Intuitively, this sentence makes sense for me, but given the importance of time (and change) for observations, I think that the formal characterisation of time and how it is used in the representation of observations must be more precisely described in the paper.
(p.9, l12-l13) "Spatial qualities are also accounted for with a similar topological description, noting important differences compared with temporal qualities, for example, variable dimensionality."
What is a "topological description" (time does not necessarily requires a topology, an order can be enough)? What is the "variable dimensionality" of spatial qualities?
(p.10, l2-l3) "priority describes the monotonic orderings of concepts"
I cannot understand this sentence. Can "orderings of concepts" have qualities? Are "orderings of concepts" observables (if yes, of what kind)?
(p.10, l7) I think that the notion of Configuration and the way configurations are represented in k.LAB deserve more details. More generally it is important to understand whether all the classes in ODO-IM (and their instances) are uniformly represented in k.LAB or there are some differences (and, in this case, motivate this differences). The authors discuss semantic anchors at p.14, but a more detailed and complete discussion would be useful.
(p.10, table 1)
Table 1 talks about dependence and arity of dependence. How these notions are represented in ODO-IM is not clear to me.
(p.11, l18) "Attribute is the most generic Predicate that can be used to specialize Observables"
I'm not sure to understand this sentence (in Fig.1 the only relation between predicates and observables is named "characterizes")
(p.12, l8-l9) "In other words, epistemic Predicates are often, although not always, themselves kinds of knowledge systems, more specifically taxonomies."
I'm not sure to understand in which sense a Predicate is a taxonomy. More generally, a clarification about the nature of predicates would be useful. At the beginning of the paper the authors claim "While a commitment to universal and particular is not part of ODO-IM, concrete and abstract categories are implicitly included. Indeed, Observables and Predicates are abstractions that can be concretized to compute an observation" First, this claim is not clear to me. Second, ODO-IM predicates seem a sort of linguistic counterpart of properties (where properties are here intended as a general term that includes universals). Please clarify the point.
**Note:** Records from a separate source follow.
PBEsol run on HfZr2NbN4 in #160, under uniaxial strain of +1.5% in the [0001] direction, other dimensions fixed finished: D(E) averaged from about 0.2 eV below to about 0.2 eV above EF = 0.372 states/eV per atom, strain energy per atom = 3.371 meV/atom, axial stress under uniaxial loading (tensile positive) = 6.511 GPa
MS2 run on HfZr2VN4 in #25 (remark: doubtful: the run may have ended in a false, metastable or unconverged electronic or spin state) finished: D(E) averaged from about 0.2 eV below to about 0.2 eV above EF = 0.440 states/eV per atom, largest local spin magnetic moment μ_spin = 0.070 Bohr magnetons
PBEsol run on NiZnSn2 in P-3m1 finished: D(E) averaged from about 0.2 eV below to about 0.2 eV above EF = 0.384 states/eV per atom, average vF = 8.910 10⁵ m/s, Voigt–Reuss–Hill shear modulus = 39.77 GPa, Hill Young's modulus EH = 103.6 GPa, elastic stiffness constant C11 = 137.2 GPa, elastic stiffness constant C12 = 71.04 GPa
PBEsol run on D022 Ni3Cr (remark: not the ground state) finished: D(E) averaged from about 0.2 eV below to about 0.2 eV above EF = 0.956 states/eV per atom, average vF = 2.451 10⁵ m/s, spin polarization P close to the Fermi level = 36.84 %, largest local spin magnetic moment μ_spin = 1.237 Bohr magnetons
rev-vdW-DF2 run on marcasite-type NiSb2, +1.6% biaxial strain parallel to (010) finished: D(E) averaged from about 0.2 eV below to about 0.2 eV above EF = 0.453 states/eV per atom, strain energy per atom = 5.828 meV/atom, half-trace of the in-plane stress tensor (compression negative) = 2.589 GPa
PBE+D3(BJ) run on hcp Ag, -1.2% biaxial strain parallel to (0001) finished: D(E) averaged from about 0.2 eV below to about 0.2 eV above EF = 0.284 states/eV per atom, average vF = 13.33 10⁵ m/s, half-trace of the in-plane stress tensor (compression negative) = -2.637 GPa
AM05 run on NaCl-type TcN finished: D(E) averaged from about 0.2 eV below to about 0.2 eV above EF = 1.043 states/eV per atom, average vF = 4.137 10⁵ m/s
PBE run on TiMoTe2Se2 in #187 finished: D(E) averaged from about 0.2 eV below to about 0.2 eV above EF = 0.546 states/eV per atom
PBE+D3(BJ) run on NbMoSe3Te in P3m1, -0.8% biaxial strain in the (0001) plane finished: D(E) averaged from about 0.2 eV below to about 0.2 eV above EF = 0.739 states/eV per atom, strain energy per atom = 1.973 meV/atom, half-trace of the in-plane stress tensor (compression negative) = -1.375 GPa
PBEsol run on Bi2MnFeO6 in #146 finished: D(E) averaged from about 0.2 eV below to about 0.2 eV above EF = 0.409 states/eV per atom, spin polarization P close to the Fermi level = -96.46 %, largest local spin magnetic moment μ_spin = 3.470 Bohr magnetons
PBEsol run on Au2In in #194 finished: D(E) averaged from about 0.2 eV below to about 0.2 eV above EF = 0.283 states/eV per atom
PBEsol run on MnTe in #194, +3.6% biaxial strain parallel to (0001) (remark: doubtful) finished: D(E) averaged from about 0.2 eV below to about 0.2 eV above EF = 0.412 states/eV per atom
PW91 run on Ir in #227 finished: D(E) averaged from about 0.2 eV below to about 0.2 eV above EF = 1.787 states/eV per atom
PBE run on Be2RuPt in #123, at 6 GPa finished: D(E) averaged from about 0.2 eV below to about 0.2 eV above EF = 0.573 states/eV per atom, average vF = 5.096 10⁵ m/s
WC run on KLaV2O6 in P4/mmm finished: D(E) averaged from about 0.2 eV below to about 0.2 eV above EF = 0.312 states/eV per atom, largest local spin magnetic moment μ_spin = 0.799 Bohr magnetons
PBE+rVV10L run on Bi4N3F3 in C2/m (remark: doubtful) finished: D(E) averaged from about 0.2 eV below to about 0.2 eV above EF = 0.024 states/eV per atom
optB88-vdW run on TiMoSi2 in #26 finished: D(E) averaged from about 0.2 eV below to about 0.2 eV above EF = 0.804 states/eV per atom
PBEsol run on MgSc in #221, lattice parameters set to MgAg values finished: D(E) averaged from about 0.2 eV below to about 0.2 eV above EF = 1.119 states/eV per atom, average vF = 3.071 10⁵ m/s, Voigt–Reuss–Hill shear modulus = 35.37 GPa, Hill Young's modulus EH = 95.96 GPa, elastic stiffness constant C11 = 125.7 GPa, elastic stiffness constant C12 = 104.5 GPa
LAK run on TiNbSi2 in Cmmm, +2.4% biaxial strain in the (001) plane, other dimensions held finished: D(E) averaged from about 0.2 eV below to about 0.2 eV above EF = 0.462 states/eV per atom, strain energy per atom = 16.35 meV/atom, half-trace of the in-plane stress tensor (compression negative) = 6.850 GPa
PBEsol run on Zr5CN4 in C2/m finished: D(E) averaged from about 0.2 eV below to about 0.2 eV above EF = 0.302 states/eV per atom
WC run on Au2In3Sb in #160 finished: D(E) averaged from about 0.2 eV below to about 0.2 eV above EF = 0.374 states/eV per atom
PBE+D3(BJ) run on AgAlNCl in #160 finished: D(E) averaged from about 0.2 eV below to about 0.2 eV above EF = 0.434 states/eV per atom
PBE run on SrTi2Si2 in #164 finished: D(E) averaged from about 0.2 eV below to about 0.2 eV above EF = 0.734 states/eV per atom, spin polarization P close to the Fermi level = 56.21 %, largest local spin magnetic moment μ_spin = 0.594 Bohr magnetons
PBE run on ZrSnSe4, 2D form, uniaxially strained in-plane by +1%, normal to a shortest lattice vector finished: D(E) averaged from about 0.2 eV below to about 0.2 eV above EF = 0.194 states/eV per atom
PBEsol run on Fe2B in #140 finished: D(E) averaged from about 0.2 eV below to about 0.2 eV above EF = 0.840 states/eV per atom, spin polarization P close to the Fermi level = -11.56 %, largest local spin magnetic moment μ_spin = 1.681 Bohr magnetons; vs measured: ordered moment = 1.9 μB (tetragonal CuAl2-type, for Fe)
r2SCAN run on Ba2Sc2CAs2 in P-6m2 (remark: doubtful) finished: D(E) averaged from about 0.2 eV below to about 0.2 eV above EF = 0.235 states/eV per atom
PBEsol run on MnFe3B4 in Pm, -2% biaxial strain in the (001) plane finished: D(E) averaged from about 0.2 eV below to about 0.2 eV above EF = 0.617 states/eV per atom, spin polarization P close to the Fermi level = -67.43 %, largest local spin magnetic moment μ_spin = 1.576 Bohr magnetons, strain energy per atom = 10.03 meV/atom, half-trace of the in-plane stress tensor (compression negative) = -10.00 GPa
PBE run on AgIn in #123, +1% biaxial strain parallel to (100), zero out-of-plane strain finished: D(E) averaged from about 0.2 eV below to about 0.2 eV above EF = 0.334 states/eV per atom, average vF = 11.87 10⁵ m/s, strain energy per atom = 1.865 meV/atom, half-trace of the in-plane stress tensor (compression negative) = 1.281 GPa
PBEsol run on MnFe in #221, +1.5% [111] uniaxial strain finished: D(E) averaged from about 0.2 eV below to about 0.2 eV above EF = 1.144 states/eV per atom, average vF = 3.100 10⁵ m/s, spin polarization P close to the Fermi level = 49.78 %, largest local spin magnetic moment μ_spin = 1.638 Bohr magnetons, strain energy per atom = 2.928 meV/atom, axial stress under uniaxial loading (tensile positive) = 5.889 GPa
WC run on WMoCo6 in #187 finished: D(E) averaged from about 0.2 eV below to about 0.2 eV above EF = 0.897 states/eV per atom, spin polarization P close to the Fermi level = -1.66 %, largest local spin magnetic moment μ_spin = 0.246 Bohr magnetons
LDA run on NbW2Mo3 in C2/m finished: D(E) averaged from about 0.2 eV below to about 0.2 eV above EF = 0.482 states/eV per atom
PBEsol run on V2Nb4C3 in #164 (remark: doubtful) finished: D(E) averaged from about 0.2 eV below to about 0.2 eV above EF = 0.543 states/eV per atom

First-principles data

SrCa<sub>2</sub>Te<sub>3</sub> [Immm] by LDA => polycrystalline shear wave velocity 2.321 km s⁻¹, Debye characteristic temperature from elastic data 242.7 K
Ba4Sr2AlGaO2 [I4/mmm] by PBEsol => polycrystalline shear wave velocity 2.139 km s⁻¹, Debye characteristic temperature from elastic data 229.2 K
Ag<sub>2</sub>CdSiS<sub>3</sub>Te [Cm] by PBEsol => polycrystalline shear wave velocity 1.807 km s⁻¹, Debye characteristic temperature from elastic data 211.9 K
Zn<sub>2</sub>AlGa<sub>3</sub>Se<sub>8</sub> [R-3m] by MACE-MPA-0+D3(BJ) (machine-learned potential) => polycrystalline shear wave velocity 2.277 km s⁻¹, Debye characteristic temperature from elastic data 274.0 K
Ba2SrIn2As2P2 [Cm] by MACE-MPA-0+D3(BJ) (machine-learned potential) => polycrystalline shear wave velocity 2.050 km s⁻¹, Debye characteristic temperature from elastic data 222.4 K
Cd<sub>2</sub>HgO<sub>3</sub> [Cc] by SevenNet-0+D3(BJ) (machine-learned potential) => polycrystalline shear wave velocity 1.884 km s⁻¹, Debye characteristic temperature from elastic data 260.3 K
Hf<sub>6</sub>ZrTiN<sub>2</sub> [Fm-3m] by r2SCAN => polycrystalline shear wave velocity 2.728 km s⁻¹, Debye characteristic temperature from elastic data 344.9 K
Pu<sub>2</sub>RuOsB<sub>8</sub> [Amm2] by PET-OMat-S (machine-learned potential) (remark: not the ground state) => polycrystalline shear wave velocity 3.853 km s⁻¹, Debye characteristic temperature from elastic data 582.7 K
Mo<sub>5</sub>WFe<sub>2</sub>S<sub>8</sub> [P1] by MACE-MPA-0 (machine-learned potential) => polycrystalline shear wave velocity 2.379 km s⁻¹, Debye characteristic temperature from elastic data 306.7 K
Sc<sub>8</sub>BiSbTe<sub>6</sub> [Fmm2] by PET-OMat-S (machine-learned potential) => polycrystalline shear wave velocity 2.407 km s⁻¹, Debye characteristic temperature from elastic data 268.4 K
Zr2TeSe [Amm2] by HSE06 => polycrystalline shear wave velocity 3.076 km s⁻¹, Debye characteristic temperature from elastic data 364.6 K
Mg2Y2Pd8Sn3Pb [Cm] by SevenNet-0 (machine-learned potential) => polycrystalline shear wave velocity 1.304 km s⁻¹, Debye characteristic temperature from elastic data 165.5 K
Rb<sub>6</sub>Tl<sub>3</sub>AsP<sub>2</sub> [C2] by r2SCAN => polycrystalline shear wave velocity 1.254 km s⁻¹, Debye characteristic temperature from elastic data 123.5 K
Y<sub>4</sub>CBiSb [Cmcm] by MACE-MPA-0 (machine-learned potential) => polycrystalline shear wave velocity 1.902 km s⁻¹, Debye characteristic temperature from elastic data 214.1 K
Be<sub>2</sub>Mg<sub>4</sub>Te<sub>3</sub>Se<sub>2</sub>S [Cm] by PET-OMAD-S (machine-learned potential) => polycrystalline shear wave velocity 2.068 km s⁻¹, Debye characteristic temperature from elastic data 235.7 K
Hg<sub>2</sub>MgCd<sub>5</sub>Te<sub>8</sub> [Pm] by PET-OMat-S (machine-learned potential) => polycrystalline shear wave velocity 1.492 km s⁻¹, Debye characteristic temperature from elastic data 150.5 K
IrRh<sub>3</sub>P<sub>8</sub> [P1] by SevenNet-l3i5 (machine-learned potential) => polycrystalline shear wave velocity 2.505 km s⁻¹, Debye characteristic temperature from elastic data 338.7 K
Rb2CaZn2Se3S [Cm] by SevenNet-0 (machine-learned potential) => polycrystalline shear wave velocity 1.688 km s⁻¹, Debye characteristic temperature from elastic data 183.8 K
CaMg3C6 [Pm] by Hartree-Fock => polycrystalline shear wave velocity 4.306 km s⁻¹, Debye characteristic temperature from elastic data 589.3 K
Co2Pt2NiRh2 [Pm] by SevenNet-l3i5 (machine-learned potential) => polycrystalline shear wave velocity 2.327 km s⁻¹, Debye characteristic temperature from elastic data 328.6 K
Ga<sub>4</sub>AsP<sub>2</sub>Bi [P-42m] by SG4 => polycrystalline shear wave velocity 2.542 km s⁻¹, Debye characteristic temperature from elastic data 295.4 K
Zn2Sn2P2BiSb [P1] by PET-MAD-S 1.6 (machine-learned potential) => polycrystalline shear wave velocity 2.244 km s⁻¹, Debye characteristic temperature from elastic data 246.8 K
Ru<sub>2</sub>Ni<sub>6</sub>Si<sub>3</sub>Ge [Pm] by PET-OMat-S (machine-learned potential) => polycrystalline shear wave velocity 2.823 km s⁻¹, Debye characteristic temperature from elastic data 413.4 K
MoCrAs<sub>2</sub>P<sub>2</sub> [Cm] by PET-OMat-S (machine-learned potential) => polycrystalline shear wave velocity 3.706 km s⁻¹, Debye characteristic temperature from elastic data 496.0 K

(p.12 l36-l37) "More specifically, Descriptions are derived from the Resource-in-input and Resource-in-output processes."
What "derived" means here? What are Resource-in-input and Resource-in-output processes?
(p.14 l14-l15) In the example
abstract process Process
equals core odo:Process;
what the first small "process" (modifier) stands for? Also the informal description of the modifier "abstract" is not clear to me: what does it means that a concept requires a further concept to be observed (in which sense concepts can be observed?)
Similarly for the declaration of Transformation.
|
Comments
References
Reference [22] cited as Hitzler et al. appears to correspond to https://ebooks.iospress.nl/publication/45580 which is Presutti & Gangemi.
SSN Ontology
While they provided the URL for SSN (p4, line 12) the authors appear not to have considered the W3C recommendation version of the SSN Ontology, from 2017.
All the discussion in the manuscript appears to relate to earlier drafts of SSN, such as the 2011 report from the W3C incubator group.
It is notable that the 2017 edition of SSN has explicit alignments to both OBOE and PROV-O which overlap or perhaps supersede the discussion in the paper, and also supersedes intermediate work such as reference [25].
Furthermore, a new edition of SSN is in preparation, which incorporates extensions proposed in https://www.w3.org/TR/vocab-ssn-ext/ (2020) and in OMS (reference [15]*).
The alignments to OBOE and PROV-O are further improved - see https://w3c.github.io/sdw-sosa-ssn/ssn/#PROV-alignment and https://w3c.github.io/sdw-sosa-ssn/ssn/#OBOE-alignment
* [15] is mis-cited.
- The OGC publication is not a Technical Report, it is 'OGC Abstract Specification, Topic 20'. The URI is http://www.opengis.net/doc/as/om/3.0 (which redirects to the URL https://docs.ogc.org/as/20-082r4/20-082r4.html)
- OMS is also published by ISO - https://www.iso.org/standard/82463.html (paywalled).